- YOUR TASK -
Output only the lines of the entries that follow, starting at the one with "Mo6SiAs (Pm-3) /" and running down to the one with "PtSe2 (Fd-3m) /", both included and unchanged.

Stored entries
• • • •

DFT results

KLi2Bi (R-3m) / GGA-PBEsol (remark: doubtful) / lattice thermal conductivity κL along c at 300 K 0.526 W/(m·K)
ZrMoS4 (Pmmn) / SCAN / theoretical electronic band gap 0.00 eV
Ta2TiC3 (P4/nmm) / PET-OMat-S (machine-learned potential) / formation enthalpy -0.75 eV/atom
Hf2ZrAl (P4/mmm) / HISS / D(E) averaged from about 0.2 eV below to about 0.2 eV above EF 0.657 states/eV per atom / mean Fermi speed 3.325 10⁵ m/s
Mo6SiAs (Pm-3) / HSE / D(E) averaged from about 0.2 eV below to about 0.2 eV above EF 0.435 states/eV per atom
PtSe2 (Fd-3m) / r²SCAN / cell volume per atom 23.9 Å^3/atom [lab value: PtSe2 (P-3m1): volume 20.18 Å³/atom (diffraction)]
Pb2HfSnO6 (R3) / GGA-PBEsol / hole conductivity effective mass (directional harmonic mean) 0.904 mₑ / shear modulus (VRH average) 22.42 GPa / E_Hill 56.08 GPa / C11 152.7 GPa / C12 63.34 GPa
KHI2 (I4/mcm), +3% biaxial strain in the (001) plane / PBEsol+D3(BJ) / energy relative to the unstrained structure 5.237 meV atom⁻¹ / mean in-plane stress σ∥ (positive = tensile) 0.967 GPa
Y2TeSeF2 (C2/m) / GGA-PBEsol (remark: doubtful) / ⟨ε∞⟩ 7.011 / zero-frequency electronic refractive index (directional average) 2.648
MgZnO2 (P3m1), +4.5% uniaxial strain along [0001] / GGA-PBEsol / energy relative to the unstrained structure 8.685 meV atom⁻¹ / σ (uniaxial, tension positive) 6.011 GPa
Zn2GeSiSb2As2 (C2) / r²SCAN / average nearest-neighbor distance around As (CN = 4) 2.468 Å / average nearest-neighbor distance around Sb (CN = 4) 2.596 Å
PtZn5 (P2/m) / PET-OMAD-S (machine-learned potential) / cell volume per atom 13.8 Å^3/atom
CeFeCoP2 (I-4m2) / PBEsol+SOC / D(E) averaged from about 0.4 eV below to about 0.4 eV above EF 1.638 states/eV per atom
CsRbY2O4 (P-6m2) / r²SCAN / static dielectric constant 14.7
TiAl2Si2 (P-3m1) / HSE / D(E) averaged from about 0.2 eV below to about 0.2 eV above EF 0.193 states/eV per atom
4H-SnS2 (P63mc) / HSE06+D3(BJ) / theoretical electronic band gap 2.03 eV [lab value: band gap 2.22 eV (4-layer polytype, optical absorption)]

Within r2SCAN+D3(BJ), the point defect Ag$_\text{Mg}$ in ordered Mg$_{0.5}$Hg$_{0.5}$SiP$_2$ (space group I$\bar{4}$) (1/8 substitution) is found to have a substitution energy of 2.31 eV.
Ge substituting for In in TaRu2In (space group P4/mmm) (1 in 8) was studied in r2SCAN, where its substitution energy equals 0.74 eV.
The point defect Hf$_\text{Ti}$ in Ti$_2$Mo$_3$Si$_3$ (space group C2/c) (1/8 substitution) was studied in PBEsol, where its substitution energy equals 0.32 eV.
Within PBEsol, the point defect P$_\text{Se}$ in CsCrSe$_2$ (space group R$\bar{3}$m) (1/14 substitution) is found to have a substitution energy of 1.53 eV.
In substituting for Ti (site 1 of 2) in NbTi2Si3C6 (space group P3m1) (1 in 6) was studied in HSE06, where its substitution energy equals 2.34 eV.
The point defect Co$_\text{Pt}$ (site 3 of 5) in Mg$_3$CrPt$_{12}$ (space group P4/mmm) (1/24 substitution) was studied in PBEsol, where its substitution energy equals 1.02 eV.
The point defect Mn$_\text{Al}$ (site 1 of 2) in SrAl$_4$O$_7$ (space group C2/c) (1/8 substitution) was studied in HSE06, where its substitution energy equals 3.85 eV.
The point defect Sc$_\text{Ca}$ in CaZnPtGe$_2$ (space group I$\bar{4}$m2) (1/5 substitution) was studied in r2SCAN+SOC (remark: doubtful: it includes the strain energy of another functional's geometry), where its substitution energy equals 0.33 eV.
The point defect Sn$_\text{Ga}$ in GaVO$_4$ (space group Cmcm) (1/6 substitution) was studied in r2SCAN, where its substitution energy equals 1.86 eV.
The point defect Mo$_\text{Nb}$ (site 2 of 2) in Ta$_2$Nb$_3$CN$_4$ (space group P$\bar{6}$m2) (1/12 substitution) was studied in r2SCAN+rVV10, where its substitution energy equals 1.24 eV.
Within HSE06+D3(BJ), P substituting for Se (site 2 of 6) in HfPt3Se6Te2 (space group P3m1) (1 in 18) is found to have a substitution energy of 0.89 eV.
The point defect S$_\text{As}$ in B$_4$PAsSb$_2$ (space group Pmm2) (1/8 substitution) was studied in LDA (remark: doubtful: it includes the strain energy of another functional's geometry), where its substitution energy equals 0.71 eV.
The point defect Sn$_\text{Mg}$ in MgSc$_3$Au$_2$ (space group Pmc2$_1$) (1/4 substitution) was studied in HSE06 (remark: doubtful: it includes the strain energy of another functional's geometry), where its substitution energy equals -0.33 eV.
The point defect Ag$_\text{Zn}$ in BaYZn$_2$Ge$_2$ (space group P6$_3$/mmc) (1/12 substitution) was studied in r2SCAN, where its substitution energy equals 0.19 eV.
Within r2SCAN+rVV10, Ta substituting for Bi in rhombohedral BiFeO3 (space group R3c) (1 in 8) is found to have a substitution energy of -2.88 eV.
The point defect Bi$_\text{S}$ (site 5 of 7) in ordered TaWS$_{3.5}$Te$_{0.5}$ (space group P3m1) (1/21 substitution) was studied in r2SCAN+D3(BJ), where its substitution energy equals 2.48 eV.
Task: estimate the ωB97M-V/SMD//B3LYP-D4 with no outer waters result for the aqueous [Fe(C6H4O2)(H2O)4]⁺ ion (octahedral, sextet, ligand bound by 2 phenolic O; ligand, in any protonation state: catecholate) (remark: a ligand is largely a radical, so the oxidation state is only formal).
Answer: Wiberg bond order from Fe to the ligand's phenolic O 0.24, lowest Fe–H2O bond order (Wiberg) 0.15 and largest Fe–water Wiberg bond order 0.16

formula, space group, system, method, remark, result
Ta2VNi, P4/mmm, -, GGA-PBEsol, -, elastic Debye temperature 290.9 K
CsZn4BiAs2, P4/mmm, -1% uniaxial strain along [001], PET-OMat-S (machine-learned potential), without LO-TO splitting, top optical phonon 203 cm⁻¹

DFT results

r2SCAN+rVV10 run on orthorhombic PbThF₆ [Pmma] finished: net magnetic moment = 0.00 μB per atom
HSE06 hybrid DFT run on monoclinic K₄AuTlSn₃ [Cc] finished: calculated least direct gap = 0.85 eV
G₀W₀@r2SCAN run on cubic Sr₂ZrGeO₆ [Fm3̄m] finished: calculated excess of the least direct gap over the band gap by G0W0, before the exciton = 0.00 eV
HSE06 hybrid DFT run on monoclinic CaYO₂(NO₂) [Cm] finished: calculated least direct gap = 4.13 eV, density = 3.53 g/cm³, energy above competing phases = 127 meV/atom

Simulation summary

We ran B3LYP-D4/C-PCM on the second intermediate in In–Sb bond cleavage of InCl₂(H₂O)-SbH₂ (InSb cluster model) by HCl in water (3 further explicit waters, etchant at 1 mol/L, its parts already together, a path on which the metal first binds the new group; at this point: with the bond whole and a new group other than water on the metal) and found that its In–Sb(leaving group) distance is 3.035 angstrom.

{"compound": "RbAgGaF6", "space_group": "C2", "method": "DFT-HSE06", "calculated VBM–CBM gap [eV]": 0.00}
{"compound": "GeSiO4", "space_group": "Cmmm", "system": "(010) surface, 12.3 Å film", "method": "DFT-r2SCAN", "specific surface energy [J/m2]": 1.23}
{"compound": "SrAg2GaGe", "space_group": "I4mm", "method": "r²SCAN+SOC", "density of electronic states g(E) within roughly 0.4 eV on either side of the Fermi level [states/eV per atom]": 0.379}
{"compound": "BaMgF4", "space_group": "Cmcm", "system": "Au substituting for Mg, 1 in 4", "observed": "undoped BaMgF4 (Cmc21): optical gap 9.5 eV (absorption onset from transmission and excitation spectra)", "method": "HISS", "calculated largest energy gap near the Fermi level [eV]": 4.367, "calculated electronic gap between occupied and empty levels [eV]": 4.367, "total magnetization of the cell [Bohr magnetons]": 1, "maximum spin magnetic moment on a single atom [Bohr magnetons]": 0.697}
{"compound": "MgMn4O8", "space_group": "C2", "method": "DFT-PBEsol", "calculated largest energy gap near the Fermi level [eV]": 0.596, "calculated electronic gap between occupied and empty levels [eV]": 0.596}
{"compound": "Mg3HfIn4", "space_group": "C2/m", "method": "vdW-DF-cx", "density of electronic states g(E) within roughly 0.4 eV on either side of the Fermi level [states/eV per atom]": 0.466}
{"compound": "Ca2GeP2", "space_group": "Cmc21", "system": "neutral missing Ge atom, 30-atom supercell, referenced to the pure elements", "method": "DFT-r2SCAN", "E_f [eV]": 1.31}
{"compound": "SnGe2C", "space_group": "P-6m2", "system": "neutral Ge vacancy (next to 4 Ge), 32-atom cell, from the pure elements", "method": "DFT-PBEsol", "E_f [eV]": 0.98}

DFT results

Calculations on Al1 Ru2 Ta1 [P4/mmm] with SevenNet-0 (machine-learned potential) yield a bulk modulus of 250 GPa.
With DFT-PBEsol, we obtain for Cu2 Pt1 Rh1 [I-4m2] a bulk modulus of 224 GPa.
Calculations on C2 Si1 Ti1 [P-4m2] with DFT-PBEsol yield a bulk modulus of 193 GPa.
With DFT-PBE, we obtain for Nb (at 6 GPa) a bulk modulus of 190 GPa. Measurements on Nb (Im-3m) at ambient pressure find a bulk modulus of 163.78 GPa (298 K).
Calculations on Na5 Rb1 [P-3m1] with DFT-PBEsol yield a bulk modulus of 5 GPa.
Calculations on B2 MgAg (at 5 GPa) with DFT-PBEsol yield a bulk modulus of 95 GPa. In experiments on MgAg (beta', Pm-3m) at ambient pressure, the bulk modulus is 66.2 GPa (single crystal, 250 K, from single-crystal elastic constants).
Calculations on H3 I1 Li4 [Pm-3m] with DFT (LDA) yield a bulk modulus of 28 GPa.
Calculations on rock-salt TiC [Fm-3m] with DFT-PBEsol yield a bulk modulus of 269 GPa. When it is measured, the bulk modulus is 242 GPa (cubic, polycrystal, 293 K).
Calculations on Ag1 Al3 [I4/mmm] with PET-OMAD-S (machine-learned potential) yield a bulk modulus of 84 GPa.
With DFT-PBEsol, we obtain for NbRh3 [Pm-3m] a bulk modulus of 284 GPa.
With DFT-PBE, we obtain for Si (at 4 GPa) a bulk modulus of 106 GPa. As measured, Si (Fd-3m) at ambient pressure has a bulk modulus of 98 GPa (isothermal).
With PET-MAD-S 1.6 (machine-learned potential), we obtain for Al1 As2 In2 Sb1 [I-4m2] a bulk modulus of 56 GPa.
AlInScY [P4mm, tetragonal]; vdW-DF3-opt2; density of states within about 0.4 eV of the Fermi energy: 0.642 states/eV per atom
TaMgGe, (001) slab, thickness: approx. 14 Å, indexing: ordered cell; HSE06; density of states within about 0.2 eV of the Fermi energy: 0.467 states/eV per atom
Nb5Au2 [I4/mmm], neutral Nb-on-Au antisite, 35-atom cell, Au-rich; PBEsol; E_f: 0.9 eV
ordered In0.125Ga0.75Al0.125N [F-43m, cubic], neutral interstitial copper, supercell size: 32 atoms, reference: pure elements; HSE06 (remark: doubtful: it includes the strain energy of another functional's geometry); E_f: 5.0 eV
TaYN2 (10-10) [R-3m, rhombohedral], 5.6 Å thick film; PBEsol; surface formation energy: 2.4 J m⁻²
GaAlP2 [C2/m], (100) surface, 19.3 Å film; PET-OMAD-S+D3(BJ) (machine-learned potential); surface formation energy: 0.8 J m⁻²
Ba2GeTe5 [Cm], neutral Ba vacancy, 32-atom cell, from the pure elements; r2SCAN (remark: doubtful: it includes the strain energy of another functional's geometry); E_f: 5.0 eV
Mg3ZnGe2O8 [R-3m]; GW (G0W0 from HSE06); calculated largest energy gap near the Fermi level: 5.619 eV; calculated energy separation between the highest filled and lowest empty states: 5.619 eV
CuMgBaAs2 (100) [I-4m2, tetragonal], 4.2 Å thick film; r2SCAN; work function Φ: 4.0 eV
Mo2W2Ta3 (010) [P-1, triclinic], 11.9 Å thick film; EAM (force field); surface formation energy: 2.5 J m⁻²
Au2CuSn [R3m]; PBEsol; formation energy per atom: 0.0 eV atom⁻¹
hexagonal lutetium trihydride, neutral missing hydrogen atom (next to 9 H and 3 Lu), 24 atoms per supercell; HSE06 (remark: doubtful: the moment doesn't fit the electron count, so bands are partly filled on this k-mesh); calculated largest energy gap near the Fermi level: 0.242 eV; calculated energy separation between the highest filled and lowest empty states: 0.000 eV; net spin magnetisation per cell: 0.750 μ_B; largest atomic spin magnetic moment: 0.043 μ_B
Computed values

1. monoclinic O3Sc2 in C2/m: DFT (r2SCAN) lowest optical-branch frequency at the BZ center (negative for an imaginary mode) 104.4 cm^-1, mean high-frequency relative permittivity 4.278, polarization-averaged long-wavelength refractive index 2.068 [experiment: O3Sc2 (Ia-3): electronic permittivity 4 (from n squared), refractive index 1.88 (at 550 nm)]
2. hexagonal Cu2Ta in P6/mmm: EAM (force field) lowest optical-branch frequency at the BZ center (negative for an imaginary mode) -27.84 cm^-1
3. InAlPSb in P-4m2: DFT (LDA) lowest optical-branch frequency at the BZ center (negative for an imaginary mode) 46.05 cm^-1
4. orthorhombic BaCuS3Y in Cmcm: DFT (r2SCAN) lowest optical-branch frequency at the BZ center (negative for an imaginary mode) 62.40 cm^-1, mean high-frequency relative permittivity 6.028, polarization-averaged long-wavelength refractive index 2.455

r²SCAN predicts that the scandium iron antimonide Sc4FeSb (C2/c) has a Curie point Tc of 277 K, a T_MFA of 571 K, a θCW of 571 K and a spin-wave bandwidth of 236 meV.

Calculations on Sr2Ag4GaSn3 (space group C222) with DFT (r2SCAN) yield a DOS within ~0.4 eV of E_F of 0.433 states/eV per atom.

With hybrid DFT (HSE06), we obtain for TaGe₂ (space group No. 153) a DOS within ~0.4 eV of E_F of 0.267 states/eV per atom.

Calculations on a neutral Ca vacancy (site 2 of 2) in CaPtAs (space group P-6m2) (36-atom cell) with HISS (remark: doubtful) yield a DOS within ~0.4 eV of E_F of 0.355 states/eV per atom.

With r2SCAN+SOC, we obtain for a Ca_Ba center in BaLaZn₄ (space group No. 191) (25% Ca doping) a DOS within ~0.4 eV of E_F of 0.683 states/eV per atom.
Crystal  System  Theory  Remark  Core-level S 2p binding-energy shift (relative to the mean line inside the monolayer MoS2) [eV]
a-HfO2 on monolayer MoS2  S atom (bonded to 3 Mo at 2.38 to 2.39 Å; 1.6 Å into the monolayer MoS2 from the interface) in a stack  r2SCAN ΔSCF on HSE06+D3(BJ) geometries  atoms' shifts narrowly missed their lab check; one small model of the interface  0.00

• • • •

- RESPONSE TO THIS EXERCISE -
Mo6SiAs (Pm-3) / HSE / D(E) averaged from about 0.2 eV below to about 0.2 eV above EF 0.435 states/eV per atom
PtSe2 (Fd-3m) / r²SCAN / cell volume per atom 23.9 Å^3/atom [lab value: PtSe2 (P-3m1): volume 20.18 Å³/atom (diffraction)]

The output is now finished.